Rituals play an important role in society. Rituals remind us of what is important and provide a sense of stability and continuity in our lives. You can also use rituals to work more effectively and stay focused on your goals.
I am not a morning person. I do not leap from my bed, ready to take on the day, with a spring in my step and a smile on my lips. It takes a little time for me to get into the swing of the day.
Once I get rolling, the day is mine, but I could easily lose a couple of hours every day if I didn’t have rituals in place.
First, I have a routine I follow when I wake up. Certain things (business and personal) get done every morning. Having that routine in place means I do not have to think about what to do, I can just do it. This is useful when my mind is still a little fuzzy.

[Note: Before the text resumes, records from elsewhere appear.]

r²SCAN run on Sr3CaFe4O8 in Pmmm finished: maximum site-projected spin moment = 3.580 Bohr magnetons
PBEsol+U run on Li2MnF6 in P-31c, trigonal, under uniaxial strain of +4.5% in the [0001] direction, other dimensions fixed finished: maximum site-projected spin moment = 2.862 Bohr magnetons
GGA-PBE run on Ti2CoSi in F-43m, +2% biaxial strain in the (001) plane, other dimensions held finished: maximum site-projected spin moment = 1.153 Bohr magnetons, E_strain = 9.123 meV atom⁻¹, mean biaxial stress (tension positive) = 6.388 GPa
r²SCAN run on CdFeTe3O8 in C2, monoclinic finished: maximum site-projected spin moment = 3.650 Bohr magnetons
HSE06 run on WFe2Al in I4/mmm, tetragonal finished: maximum site-projected spin moment = 2.426 Bohr magnetons
r2SCAN0 run on CdMnTe2 in Cm, +3.6% uniaxial strain along [010] finished: maximum site-projected spin moment = 4.507 Bohr magnetons
PW91 run on Bi2FeAlO6 in P4/mmm, tetragonal (remark: doubtful) finished: maximum site-projected spin moment = 2.245 Bohr magnetons
revTPSS run on Nd2AlGaO6 in R-3, rhombohedral finished: maximum site-projected spin moment = 2.787 Bohr magnetons
r²SCAN run on BaTa2V2O11 in R-3m, rhombohedral finished: maximum site-projected spin moment = 0.000 Bohr magnetons
GGA-PBE run on wolframite NiWO4 finished: maximum site-projected spin moment = 1.551 Bohr magnetons [measured: ordered moment = 2.25 μB (single crystal, for Ni, single-crystal neutron diffraction)]
r²SCAN run on HgP2Cr2O8 in Fddd, orthorhombic finished: maximum site-projected spin moment = 3.650 Bohr magnetons
TASK run on CuAlCr4S8 in F-43m, cubic, at p = 6 GPa finished: maximum site-projected spin moment = 3.015 Bohr magnetons [measured: CuAlCr4S8 (F-43m) at ambient pressure: ordered moment = 2.2 μB (for Cr, 2 K, powder neutron diffraction)]
PBE+U run on Li2NiMn3O8 in R-3m, rhombohedral, (0001) in-plane biaxial strain of +1% (remark: not the ground state) finished: maximum site-projected spin moment = 2.871 Bohr magnetons [measured: LiNi0.5Mn1.5O4 (P4332): ordered moment = 2.8 μB (for Mn, at 5 K, by neutron diffraction, on a powder)]
r²SCAN run on LiReSbBi in I4/mmm, tetragonal (remark: doubtful) finished: maximum site-projected spin moment = 0.547 Bohr magnetons
r²SCAN run on LiCrGe3O8 in Pc, monoclinic finished: maximum site-projected spin moment = 2.830 Bohr magnetons
GGA-PBE run on Fe2PdZn in Pmm2 finished: maximum site-projected spin moment = 2.610 Bohr magnetons
r²SCAN run on MnP3O9 in Cc, monoclinic finished: maximum site-projected spin moment = 3.770 Bohr magnetons
GGA-PBE run on ErNbO4 in Cmmm, orthorhombic finished: maximum site-projected spin moment = 2.872 Bohr magnetons
r²SCAN run on RbCdFeF6 in Imma finished: maximum site-projected spin moment = 4.260 Bohr magnetons
PBE+U run on EuNi2Al3 in Cmcm finished: maximum site-projected spin moment = 6.730 Bohr magnetons
PBEsol+U run on BaFe2S4 in P6322, +2% uniaxial strain along [11-20] finished: maximum site-projected spin moment = 3.512 Bohr magnetons
PW91 run on KMnH3 in Pm-3m, cubic finished: maximum site-projected spin moment = 4.006 Bohr magnetons
PBE+U run on Rh3CoO6 in Amm2, orthorhombic finished: maximum site-projected spin moment = 2.660 Bohr magnetons
r²SCAN run on MnFe4O7 in C2/c, monoclinic finished: maximum site-projected spin moment = 4.470 Bohr magnetons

Along the same line, one of the last things I do each day is plan the following day. What must I accomplish the next day? What steps will I take toward my goals? That means that as soon as I have completed my standard morning tasks, I can start right in to my work for that day without having to think about which things need to be done. I already know.
The specifics of my daily rituals may be very different from yours, but you should have rituals. Yours may include setting aside certain times for communication (email and phone calls), exercise or meditation, writing and other creative work, administrative tasks, household duties, and time with family and friends. Having a ritual makes doing these things automatic.
As you become familiar with your daily rhythms, you can schedule tasks for the time of day when you are at your best for them. I find that I handle organizational and administrative tasks best in the morning, and creative work is easier and flows better in the late morning and early afternoon. Be sure to include time to recharge. You may even find it useful to schedule a short daily nap as part of your routine.
Some people are resistant to the idea of rituals and routines. They think they are constricting. In fact, just the opposite may be true. I find that having structure simply keeps me focused. And your rituals should not be so limiting that they can not adjust when necessary.
Another objection is that it makes everything, including time with family and friends, seem like one more thing to check off the list. However, it is important that you “stay in the moment” with anything you do. Whether you are getting together with a few friends or working on a client project, you need to be totally present for whatever you are doing. Having “a time for everything and everything in its time” helps you to do that.
Start developing your rituals today. Keep in mind that they will not be carved in stone, and they will evolve over time. The idea is to create rituals that work for you, not to tie yourself down to an arbitrary routine.